*QUOTED PASSAGE:*
Div Rhino

Posted on Jan 31, 2021 • Edited on May 2, 2021

How to build a web scraper with Go and Colly

#go #webscraper #colly #tutorial

Originally posted on divrhino.com

Sometimes some things just don't have an API. In those kinds of cases, you can always just write a little web scraper to help you get the data you need. In this tutorial, we're going to learn how to build a web scraper. We will also learn how to save our scraped data into a JSON file. We're going to be working with Go and the Colly package. The Colly package will allow us to crawl, scrape and traverse the DOM.

Prerequisites

To follow along, you will need to have Go installed.

Setting up project directory

Let's get started. First, change into the directory where our projects are stored. In my case this would be the "Sites" folder, it may be different for you. Here we will create our project folder called rhino-scraper

cd Sites
mkdir rhino-scraper
cd rhino-scraper

In our rhino-scraper project folder, we'll create our main.go file. This will be the entry point of our app.

touch main.go

Initialising go modules

We will be using go modulesto handle dependencies in our project.

Running the following command will create a go.mod file.

go mod init example.com/rhino-scraper

We're going to be using the colly package to build our webscraper, so let's install that now by running:

go get github.com/gocolly/colly

You will notice that running the above command created a go.sum file. This file holds a list of the checksum and versions for our direct and indirect dependencies. It is used to validate the checksum of each dependency to confirm that none of them have been modified.

In the main.go file we created earlier, let's set up a basic package main and func main().

package main

func main() {}

Analysing the target page structure

For this tutorial we will be scraping some rhino facts from FactRetriever.com.

Below is a screenshot taken from the target page. We can see that each fact has a simple structure consisting of an id and a description.

Creating the fact struct

In our main.go file, we can write a Fact struct type to represent the structure of a rhino fact. A fact will have:

an ID that will be of type int, and
a description that will be of type string.

The Fact struct type, the ID field and the Description field are all capitalised because we want them to be available outside of package main.

*INSTRUCTIONS TO FOLLOW:*
Use the tutorial on building a web scraper with Go and Colly to answer these questions.
1. On what date was the post edited?
2. What is the name of the project folder created inside "Sites"?
3. Which website are the rhino facts scraped from?

*SUPPLIED RECORDS:*
DFT results

an isolated pair of neutral K and La atoms (lowest electronic state found, relative to the separate atoms) was studied in scalar-relativistic MP2 (remark: not checked against measurements), where its interaction energy at a separation of 2.8 Å equals 0.562 eV and its interaction energy at a separation of 3 Å equals 0.280 eV.
the reaction Mo(NH2)I2* → Mo(NH)I2* + H* on Mo/N-terminated β-Mo2N(001) was studied in RPBE//rev-vdW-DF2 (remark: this method puts whole depositions too far uphill; the program warned about an electronic state), where its ΔE of reaction with adsorbates at infinite separation equals 0.02 eV.
gaseous [In(OSiMe3)3]2 was studied in PBE0-D3(BJ), where its magnitude of the dipole moment equals 0.03 D, its highest occupied molecular orbital (HOMO) energy equals -7.63 eV, its computed ΔE_HOMO-LUMO equals 6.11 eV, its ZPE equals 1816.1 kJ/mol, its standard molar entropy S°_m(298 K) equals 1312 J/(mol K) and its harmonic frequency of the strongest IR band equals 870 1/cm.
Within GGA-PBEsol, interstitial Mn in 4H-SiC [P63mc] (4H polytype, charge +1) is found to have a nearest-neighbor Mn–Si distance (3 Si atoms) of 2.11 angstrom, a Mn–Si bond-stretching force constant (3 nearest Si neighbours) of 13.4 eV/Å², a nearest-neighbor Mn–C distance (3 C atoms) of 2.14 angstrom, a Mn–C bond-stretching force constant (3 nearest C neighbours) of 7.4 eV/Å², a Mn–C distance (4th to 6th nearest C atoms) of 2.21 angstrom and a k_stretch(Mn–C) for the 4th–6th nearest C of 4.1 eV/Å².
Within r2SCAN ΔSCF on HSE06 geometries, an O atom (bonded to 1 Si at 1.61 Å and 2 Hf at 2.11 to 2.26 Å; 0.4 Å into the amorphous SiO2 from the SiO2/HfO2 interface nearest the channel's lower face) in a stack of HfO2/SiO2 bilayer on (001)-oriented Si0.75Ge0.25 epitaxially strained to the Si lattice (remark: atoms' shifts narrowly missed their lab check; one small model of the interface; the alloy is an ordered stand-in) is found to have an O 1s core-level shift relative to the mean binding energy inside the amorphous SiO2 on the channel's top face of -0.38 eV.
Within ωB97M-V//ωB97X-D3(BJ), the gas-phase ion-pair formation e⁻ + Hacnac → CH3NHC(CH2)CHC(O)CH3⁺ (rearranged) + H⁻ + e⁻ (parent molecule: 4-methylamino-3-penten-2-one) (remark: not checked against measurements) is found to have a thermodynamic threshold (T = 0 K) of 9.96 eV.
the gas-phase dissociation SiH2(PH3)⁺ → SiH(PH3)⁺ + H was studied in ωB97M-V//ωB97X-D3(BJ) (remark: not checked against measurements), where its E_diss at 0 K equals 2.52 eV.
Within PBEsol + Boltzmann transport with electron-phonon scattering, B32 LiZn (remark: the same calculation in r2SCAN missed its lab check) is found to have an electron-phonon resistivity ρe-ph at T = 295 K of 7.07 uOhm cm and an electron mean free path at 295 K, ρλ/ρph of 11.8 nm.
Rh incorporated on the Ga sublattice (RhGa) in monoclinic gallia (global-minimum configuration found for each charge state) was studied in DD-r2SCAN (remark: the supercell may bias an open shell's anisotropy; not checked against measurements), where its dE_f/dε_∥ ((001) biaxial strain, tension positive, charge state +2, EF = E_VBM) equals -8 meV/% and its slope of defect formation energy vs. tensile strain, uniaxial stress along [100], charge +2, Fermi level at the valence band edge equals 19 meV/%.
Within dielectric-dependent range-separated hybrid r2SCAN, F_S point defect in suspended monolayer 1T-SnS2 is found to have a q at EF = E_VBM + Eg/2 of 1 e, a highest accessible stable charge state q of 1 e and a smallest stable q (signed) of -1 e.
Al on Hf's site in a stack of amorphous HfO2 and amorphous SiO2 between TiN(001) electrodes with 1.7 more O per nm² (site 2.4 Å from the electrode's outer plane (interface 1, amorphous HfO2), 1 N + 6 O neighbours, 8.6×10¹³ /cm²) was studied in LAK (remark: one site in one model), where its Bader charge transfer from defect to electrode, in electrons gained by the electrode equals -0.39 and its atoms-in-molecules (AIM) net charge on the aluminum atom equals 2.59 e.
Within ωB97M-V//ωB97X-D3(BJ), the gas-phase electron-impact dissociative ionization SiF2(NH3) + e⁻ → F⁺ + SiF(NH3) + 2e⁻ (remark: not checked against measurements) is found to have a thermodynamic threshold (T = 0 K) of 23.98 eV.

Calculated properties

[r²SCAN+U+rVV10] KMo2O2Cl7 (C2/c): average atomic basin volume of potassium from Bader analysis = 19.6 Å^3, average atomic basin volume of molybdenum from Bader analysis = 11.7 Å^3, average atomic basin volume of oxygen from Bader analysis = 17.9 Å^3, average atomic basin volume of chlorine from Bader analysis = 30.5 Å^3
[r²SCAN+rVV10] monoclinic Y6Ge2SbTe3 (No. 12): average atomic basin volume of yttrium from Bader analysis = 16.7 Å^3, average atomic basin volume of germanium from Bader analysis = 36.3 Å^3, average atomic basin volume of antimony from Bader analysis = 40.5 Å^3, average atomic basin volume of tellurium from Bader analysis = 41.2 Å^3
[r2SCAN meta-GGA] rhombohedral Ti3PtBe8 (No. 160): average atomic basin volume of titanium from Bader analysis = 10.7 Å^3, average atomic basin volume of platinum from Bader analysis = 27.2 Å^3, average atomic basin volume of beryllium from Bader analysis = 7.9 Å^3
[r2SCAN meta-GGA] cubic MgNiPdGa (No. 216): average atomic basin volume of magnesium from Bader analysis = 5.1 Å^3, average atomic basin volume of nickel from Bader analysis = 15.6 Å^3, average atomic basin volume of palladium from Bader analysis = 20.4 Å^3, average atomic basin volume of gallium from Bader analysis = 14.2 Å^3
[r²SCAN+rVV10] triclinic C3H5N3O4S (No. 2): average atomic basin volume of carbon from Bader analysis = 6.7 Å^3, average atomic basin volume of hydrogen from Bader analysis = 4.2 Å^3, average atomic basin volume of oxygen from Bader analysis = 16.4 Å^3, average atomic basin volume of nitrogen from Bader analysis = 14.4 Å^3, average atomic basin volume of sulfur from Bader analysis = 5.7 Å^3
[r²SCAN+U] orthorhombic PbCuCo2F8 (No. 65): average atomic basin volume of lead from Bader analysis = 20.9 Å^3, average atomic basin volume of copper from Bader analysis = 9.2 Å^3, average atomic basin volume of cobalt from Bader analysis = 9.9 Å^3, average atomic basin volume of fluorine from Bader analysis = 14.2 Å^3
[r²SCAN+rVV10] monoclinic Ag2TaBr8 (No. 10): average atomic basin volume of silver from Bader analysis = 19.1 Å^3, average atomic basin volume of tantalum from Bader analysis = 12.2 Å^3, average atomic basin volume of bromine from Bader analysis = 33.4 Å^3
[r2SCAN meta-GGA] orthorhombic TaNb3Ni2 (No. 42): average atomic basin volume of tantalum from Bader analysis = 17.1 Å^3, average atomic basin volume of niobium from Bader analysis = 15.9 Å^3, average atomic basin volume of nickel from Bader analysis = 14.3 Å^3
[r2SCAN meta-GGA] tetragonal Pd12Zn3As (No. 123): average atomic basin volume of palladium from Bader analysis = 15.5 Å^3, average atomic basin volume of zinc from Bader analysis = 11.2 Å^3, average atomic basin volume of arsenic from Bader analysis = 15.1 Å^3
[r²SCAN+rVV10] α-BiBr: average atomic basin volume of bismuth from Bader analysis = 32.9 Å^3, average atomic basin volume of bromine from Bader analysis = 36.4 Å^3
[r2SCAN meta-GGA] orthorhombic Pd13Ag3 (No. 38): average atomic basin volume of palladium from Bader analysis = 15.4 Å^3, average atomic basin volume of silver from Bader analysis = 14.9 Å^3
[r2SCAN meta-GGA] hexagonal Gd2Fe2I (No. 194): average atomic basin volume of gadolinium from Bader analysis = 20.5 Å^3, average atomic basin volume of iron from Bader analysis = 20.6 Å^3, average atomic basin volume of iodine from Bader analysis = 41.5 Å^3
[r2SCAN meta-GGA] Ba2Pt6BSb (R-3m): average atomic basin volume of barium from Bader analysis = 23.9 Å^3, average atomic basin volume of platinum from Bader analysis = 21.7 Å^3, average atomic basin volume of boron from Bader analysis = 6.4 Å^3, average atomic basin volume of antimony from Bader analysis = 20.3 Å^3
[r2SCAN meta-GGA] monoclinic Sc2HfTiN4 (No. 10): average atomic basin volume of scandium from Bader analysis = 8.7 Å^3, average atomic basin volume of hafnium from Bader analysis = 10.5 Å^3, average atomic basin volume of titanium from Bader analysis = 8.2 Å^3, average atomic basin volume of nitrogen from Bader analysis = 12.8 Å^3
[r2SCAN meta-GGA] Sc4SiCSb (Cmcm): average atomic basin volume of scandium from Bader analysis = 11.7 Å^3, average atomic basin volume of silicon from Bader analysis = 36.8 Å^3, average atomic basin volume of carbon from Bader analysis = 15.9 Å^3, average atomic basin volume of antimony from Bader analysis = 39.6 Å^3
[r²SCAN+rVV10] monoclinic C4H18B12 (No. 15): average atomic basin volume of carbon from Bader analysis = 10.3 Å^3, average atomic basin volume of hydrogen from Bader analysis = 9.7 Å^3, average atomic basin volume of boron from Bader analysis = 5.6 Å^3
tetragonal Ga2PSb (I-42d)
functional: r2SCAN's bands fitted to HSE06's (with spin-orbit coupling)
band gap of the bands used, in HSE06 with spin-orbit coupling: 1.51 eV

monoclinic Ga6O14Sr5 (P21/c)
functional: HSE06
computed least direct gap: 4.76 eV
computed band gap with spin-orbit coupling: 4.76 eV
density: 4.90 g/cm³
energy above competing phases: 10 meV/atom

rhombohedral AsO3Sc (R3m)
functional: r2SCAN
electronic permittivity: 3.75
lowest optical vibration at Γ: 181 cm⁻¹
highest vibration at Γ, with the longitudinal shift: 765 cm⁻¹
mean frequency of the polar vibrations: 371 cm⁻¹

Zn3BeSe4 (P-43m)
functional: r2SCAN
mean energy of the longitudinal polar phonons: 35 meV
electronic permittivity behind the polarons: 6.17
static permittivity behind the polarons: 9.0

cubic AsPa (Fm-3m)
functional: r2SCAN
volume: 24.2 Å³/atom

orthorhombic Ga2GeN4Zn (Pmn21)
functional: r2SCAN+rVV10
density: 6.14 g/cm³
energy above competing phases: -2 meV/atom
cohesive energy: 4.43 eV/atom

TiNb3O6 (R-3)
functional: strained cells' stresses (r2SCAN)
longitudinal modulus, as AMSET was given it: 270 GPa

hexagonal CuGeHo3S7 (P63)
functional: HSE06
lattice thermal conductivity along a at 300 K by the Boltzmann equation in HSE06: 1.71 W/(m K)
lattice thermal conductivity along b at 300 K by the Boltzmann equation in HSE06: 1.71 W/(m K)
lattice thermal conductivity along c at 300 K by the Boltzmann equation in HSE06: 2.01 W/(m K)
free path beyond which half of the heat is carried at 300 K by the Boltzmann equation in HSE06: 37.5 nm
mean lattice thermal conductivity with one isotope of each element at 300 K by the Boltzmann equation in HSE06: 1.83 W/(m K)
share of the heat-carrying phonons' scattering that is by four-phonon collisions at 300 K by the Boltzmann equation in HSE06: 6.6 %

cubic CdO4Zn3 (P-43m)
functional: r2SCAN
net moment: 0.00 μB/atom

tetragonal HoRbTe4 (P4/nbm)
functional: HSE06
lattice thermal conductivity along a at 300 K by the Boltzmann equation in HSE06: 1.50 W/(m K)
lattice thermal conductivity along b at 300 K by the Boltzmann equation in HSE06: 1.50 W/(m K)
lattice thermal conductivity along c at 300 K by the Boltzmann equation in HSE06: 0.41 W/(m K)
free path beyond which half of the heat is carried at 300 K by the Boltzmann equation in HSE06: 18.5 nm
mean lattice thermal conductivity with one isotope of each element at 300 K by the Boltzmann equation in HSE06: 1.15 W/(m K)
share of the heat-carrying phonons' scattering that is by four-phonon collisions at 300 K by the Boltzmann equation in HSE06: 8.0 %

MgBe2P2 (P-3m1)
functional: BSE on r2SCAN
linear dichroism of the Be K edge: 2.15 Mb
depth of the Be K edge's first peak under the conduction band by the Bethe-Salpeter equation: -0.9 eV

hexagonal Ge2KO9V3 (P63/mmc)
functional: r2SCAN+U, with HSE06's ε∞
static permittivity: 9.2

orthorhombic O4SZn (Cmcm)
functional: r2SCAN+U
density: 4.03 g/cm³
energy above competing phases: -52 meV/atom
lab value: O4SZn (Pnma): density = 3.8 g/cm³

Cs3VF8 (P63mc)
functional: r2SCAN+U
shear modulus: 8 GPa
Young's modulus: 22 GPa

monoclinic RbSb2Sn2 (C2/m)
functional: r2SCAN+rVV10
ratio of the second-greatest to the greatest of the three principal plasma energies: 0.46
share of sunlight that a flat surface absorbs: 56 %
transmittance of daylight through a film 10 nm thick: 32 %
plasmonic quality −ε1/ε2 at 633 nm: 0.00
reflectance at 633 nm: 45 %
contrast of the reflectance between polarisations at 633 nm: 21 points

monoclinic CuInSTe (Cc)
functional: r2SCANh
volume: 25.3 Å³/atom

orthorhombic Pd2Te (Cmc21), spin-orbit: if heavy
functional: derived from Eliashberg theory (on r2SCAN's linear response, with PBEsol's spin-orbit correction)
depairing current density without defects: 14.7 MA/cm²

Bi2CoMnO6 (C2/c)
functional: r2SCAN+U
lowest optical vibration at Γ: 64 cm⁻¹

omega-Hf (30-31) surface
functional: r2SCAN
surface energy: 2.13 J/m2

orthorhombic AlGeSc (Cmcm)
functional: r2SCAN, for the best-conducting or the mean polarisation
remark: above a zero of ε1 at 0.76 eV that is too damped to count
energy of the lowest plasmon for the best-conducting or the mean polarisation: 16.18 eV

tetragonal AlZr8 (100) surface (I4/mmm)
functional: r2SCAN
surface energy: 1.81 J/m2

orthorhombic B2BaBe2O6 (Fddd)
functional: r2SCAN
density: 3.78 g/cm³
energy above competing phases: -11 meV/atom
cohesive energy: 6.50 eV/atom

orthorhombic Sr3Zn4 (Immm)
functional: r2SCAN
volume: 28.8 Å³/atom

monoclinic FeMgO6Pr2 (C2/m)
functional: Meep, on r2SCAN with the gap of HSE06
wire-grid extinction ratio at 193 nm: 17.9 dB
wire-grid transmittance at 193 nm: 40 %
Compound, Symmetry, Case, Functional, Remark, Result
m-HfO₂, -, "vanadium-on-hafnium substitution, most stable geometry for each charge state", HSE06 hybrid DFT, the supercell may bias an open shell's anisotropy; not checked against measurements, "change in formation energy at a hydrostatic volume change of -1.5% (charge -1, Fermi level at the valence band top) -46 meV; change in formation energy at a hydrostatic volume change of +1.5% (charge -1, Fermi level at the valence band top) 64 meV; change in formation energy at -2% biaxial strain in the (001) plane (charge -1, Fermi level at the valence band top) -51 meV; change in formation energy at +2% biaxial strain in the (001) plane (charge -1, Fermi level at the valence band top) 50 meV; change in formation energy at -1% strain under uniaxial stress along [100] (charge -1, Fermi level at the valence band top) 28 meV; change in formation energy at +1% strain under uniaxial stress along [100] (charge -1, Fermi level at the valence band top) -24 meV"
polar orthorhombic ZrO₂ (space group Pca2_1) with 6.25% of the cations replaced by Y and 6.25% by Nb, -, "zero external stress, single Zr₂₈Y₂Nb₂O₆₄ SQS cell, concerted ferroelectric switching by O migration across the cation layers via Pbcm", r2SCAN+rVV10, not checked against measurements, "switching barrier 122.6 meV per formula unit; energy of the reversed state relative to the start, with the dopants left in place 0.6 meV per formula unit; spontaneous polarization (half the charge switched along c) 66.7 μC/cm²"
rutile SnO₂, -, "N_{O}-Hᵢ complex, charge +1, spin 1/2, about Cs symmetry, nucleus: O with 1 H at 0.98 Å and 3 Sn at 2.16 to 2.24 Å, 2.72 Å from the atom with the most spin", DD-PBE0 on HSE06 geometries, "a lower, rearranged state exists", isotropic ¹⁷O hyperfine coupling a 5.34 MHz; axial ¹⁷O hyperfine coupling b (A∥ = a + 2b) -0.38 MHz; quadrupole coupling eQVzz/h of ¹⁷O -4.78 MHz; net spin on the atom (in its Voronoi cell) -0.004 electrons
tetragonal BaTiO₃(001) film (space group P4mm) between two short-circuited RuO₂-terminated SrRuO₃(001) electrodes, -, "9 cation planes thick, ending in BaO, cubic perovskite SrRuO3 strained to fit the film, abrupt single-domain model, polarity named as it started", RPBE on r2SCAN+rVV10 geometries, not checked against measurements; the film is so thin that its interfaces distort its middle; the film lost most of its polarization as it relaxed, out-of-plane electric field in the film (negative if it opposes the polarization) -0.4 MV/cm
uncovered (0001) face of ruthenium, -, "surface Ru atom (bonded to 9 Ru, and to S of the adsorbate; 0.1 Å above the adsorbate-free surface's top heavy atom; one of 2 alike) beside intact adsorbed EtSH, surface coverage 0.99 nm⁻²", PBEsol ΔSCF on r2SCAN+rVV10 geometries, "its lab check passed, but had no case like this; at best metastable, as a reacted form is lower", "core-level Ru 3d5/2 binding energy (from the Fermi level, calibrated to one measured line) 279.77 eV; core-level Ru 3d5/2 binding-energy shift (relative to the substrate's own line) -0.22 eV"
the reaction SiH3F* → SiH3* + F* on Si-terminated Mo3Si(110), -, -, RPBE//rev-vdW-DF2, -, activation barrier from the adsorbed reactant 0.58 eV; energy of the transition state relative to the gas-phase reactant -0.41 eV
free pair of neutral zinc and zirconium atoms, -, "most stable electronic state found, E = 0 for the dissociated atoms", scalar-relativistic ωB97M-V, not checked against measurements, interaction energy (0.7 Å apart) 572.4 eV; interaction energy (0.8 Å apart) 332.1 eV; interaction energy (0.9 Å apart) 203.5 eV; interaction energy (1 Å apart) 129.4 eV; interaction energy (1.1 Å apart) 84.09 eV; interaction energy (1.2 Å apart) 55.37 eV
Al₇BN₈, "Cm, #8", "Ta_{B} center, atomically ordered alloy", r2SCAN meta-GGA, -, "distance from the Ta atom to its nearest neighbour, N (charge +2) 1.95 Å; displacement of the Ta atom from the lattice site (charge +2) 0.15 Å; distance from the Ta atom to its nearest neighbour, N (charge +1) 1.97 Å; displacement of the Ta atom from the lattice site (charge +1) 0.30 Å; distance from the Ta atom to its nearest neighbour, N (charge 0) 2.08 Å; displacement of the Ta atom from the lattice site (charge 0) 0.36 Å"
oxygen vacancy with incorporated sulfur near the interface between amorphous SiO₂ and the amorphous InGaZnO₄ beneath it, -, 1.3 angstroms inside the InGaZnO₄ (amorphous) from interface 1, HISS, one site in one model; a lower structure may be missing; includes a wider rearrangement of the stack; not checked against measurements, binding energy (positive if bound) relative to a free S atom (charge +2 before and after) 2.03 eV; binding energy (positive if bound) relative to a free S atom (Fermi level at the VBM of amorphous InGaZnO4) 6.23 eV; binding energy (positive if bound) relative to a free S atom (Fermi level at mid-gap of amorphous InGaZnO4) 2.67 eV
amorphous In-Zn-O with In:Zn = 5:1, -, "In atom (bonded to 5 O; 2.85 Å from the defect) at interstitial H (charge +1; as a hydroxyl; nearest metals In at 2.5 Å, In at 2.7 Å, In at 2.8 Å, In at 2.8 Å and In at 2.9 Å)", r2SCAN meta-GGA, "not checked against measurements; a learned potential made the glass; without the cell's charged background, about 0.2 eV higher per unit of positive charge; with the core hole its sign may differ", initial-state In 1s binding-energy shift (relative to its element's mean in the defect-free film) -0.28 eV; initial-state In 1s binding-energy shift (relative to the same atom without the defect) -0.20 eV
elementary step CNH₂* → NH₂* + C* on CoSi(100) with mixed Co/Si termination, -, -, harmonic transition-state theory on rev-vdW-DF2, this method missed its lab check on barriers, log10 of the forward rate constant in s⁻¹ (200 °C) -1.0; log10 of the forward rate constant in s⁻¹ (300 °C) 1.4; log10 of the forward rate constant in s⁻¹ (400 °C) 3.1
Pd₂Si, "P6̄2m, #189", "v_{Pd} center, Pd 3g site", r2SCAN + dilute-defect thermodynamics, "not checked against measurements; the crystal distorts easily, so it may depend on the cell", effective formation energy at low temperature (stoichiometric crystal) 0.96 eV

*FINAL ANSWER:*
1. May 2, 2021
2. rhino-scraper
3. FactRetriever.com